Agent Evaluations - IXO Docs Hub

Build this when an AI agent should inspect evidence, apply rules, summarize findings, or recommend a decision without becoming the final source of accountability. Agent evaluations in Qi are not ordinary model evaluations. You are not only asking whether an answer is fluent, correct, or useful. You are checking whether an agent acted within delegated authority, used the right evidence, applied the right rubric, and produced a verifiable decision record that people, services, regulators, or communities can inspect.
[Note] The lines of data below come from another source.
Computed values

When the (111) facet of L12 Ni$_{3}$Pd (film thickness 6.3 Å) is calculated with r2SCAN, the net magnetization is 0.80 μB per atom.

We ran PBE on the (110) facet of zinc-blende SnGe (H-capped slab of thickness 6.6 Å) and found that its ionization potential is 4.67 eV.

We ran r2SCAN on a neutral P vacancy (next to 4 Al) in BAl3P2As2 [P3m1] (32-atom cell) (remark: doubtful: the moment doesn't fit the electron count, so bands are partly filled on this k-mesh) and found that its net spin magnetisation per cell is 0.890 μB and its max. atomic spin moment m$_{s}$ is 0.059 μB.

We ran PBE on orthorhombic HfZrS$_{2}$O$_{2}$ [Cmmm, #65] and found that its average distance d$_{avg}$ from S to the 3 nearest atoms is 2.532 Å.

We ran PBEsol on a neutral Cd-on-Te antisite (site 1 of 6) in triclinic PbCdTe$_{2}$ [P1, #1] (24-atom cell, chemical potentials of the pure elements) and found that its formation energy is 1.50 eV.

We ran r2SCAN on a neutral W vacancy (site 2 of 2) in orthorhombic W$_{2}$MoN$_{3}$ [Amm2, #38] (supercell of 30 atoms) and found that its mean outward displacement of first-shell atoms from the defect site is 0.069 Å and its displacement d$_{max}$ of the most displaced host atom is 0.108 Å.

When the (11$\bar{2}$0) facet of trigonal TaWC [P3m1, #156] (film thickness 4.6 Å) is calculated with PBEsol, the surface formation energy is 3.72 J m-2.

We ran PBEsol on the (100) facet of tetragonal LaRhGe$_{3}$ [I4mm, #107] (film thickness 8.8 Å) and found that its vacuum work function is 4.13 eV.

When a two-dimensional (2D) nanosheet of monoclinic Ge$_{2}$BiSb$_{3}$Te$_{8}$ [Pm, #6] (number of layers: 1) is calculated with LDA (remark: doubtful), the conduction band minimum below the vacuum level is 4.49 eV.

When a substitutional Ge impurity at the P site in tetragonal GaPO$_{4}$ (gallium phosphate) [I$\bar{4}$, #82] (1/5 substitution) is calculated with PBE, the net spin magnetisation per cell is 1.001 μB and the max. atomic spin moment m$_{s}$ is 0.173 μB.

When a neutral Li vacancy in rhombohedral LiCu$_{3}$O$_{2}$ [R$\bar{3}$m, #166] (24-atom cell, chemical potentials of the pure elements) is calculated with MACE-MPA-0+D3(BJ) (machine-learned potential), the formation energy is 2.52 eV.

We ran r2SCAN on the (11$\bar{2}$0) facet of rhombohedral InGaSe$_{3}$ [R3c, #161] (film thickness 3.4 Å) (remark: doubtful: it includes the strain energy of another functional's geometry) and found that its surface formation energy is 0.42 J m-2.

Treat the model response as a working output. Treat Claims, evidence references, UCAN delegations, Flow state, and UDID records as the accountable system of record.

The problem

Teams need agents to help with evidence review, claim processing, decision support, fulfillment checks, and workflow routing. Ordinary agents create several risks:

they may act outside their authority
they may use stale or incomplete context
they may confuse submitted evidence with verified state
they may summarize without citing sources
they may recommend actions that the workflow does not allow
they may produce outputs that cannot be replayed, challenged, or audited
they may trigger payments, credentials, or state changes before a valid determination exists

In Qi, the Flow engine solves this by making evaluation part of a governed state machine. An agent evaluation should answer four questions:

Who was allowed to act?

Qi mechanism: UCAN delegation and capability checks

What was being evaluated?

Qi mechanism: Claims, entities, evidence, and Flow state

How was it evaluated?

Qi mechanism: Protocol, rubric, tools, checks, and citations

What was determined?

Qi mechanism: Evaluation Claim and UDID record

What you build

You build a Qi Flow that evaluates agent work or agent-assisted reviews against verified context. The Flow should:

receive a Claim, task output, or Flow event
check the agent’s UCAN authority
resolve the current state of the relevant entities, Claims, credentials, and evidence
run the evaluation against a declared rubric
produce a structured Evaluation Claim
produce or update a UDID when a decision and impact determination is ready
route the result to a human, service, payment step, credential step, dispute path, or next Flow state

Core pattern

A Claim or task enters evaluation

A participant, service, device, or agent submits a Claim, completes a task, or proposes a state transition inside a Qi Flow.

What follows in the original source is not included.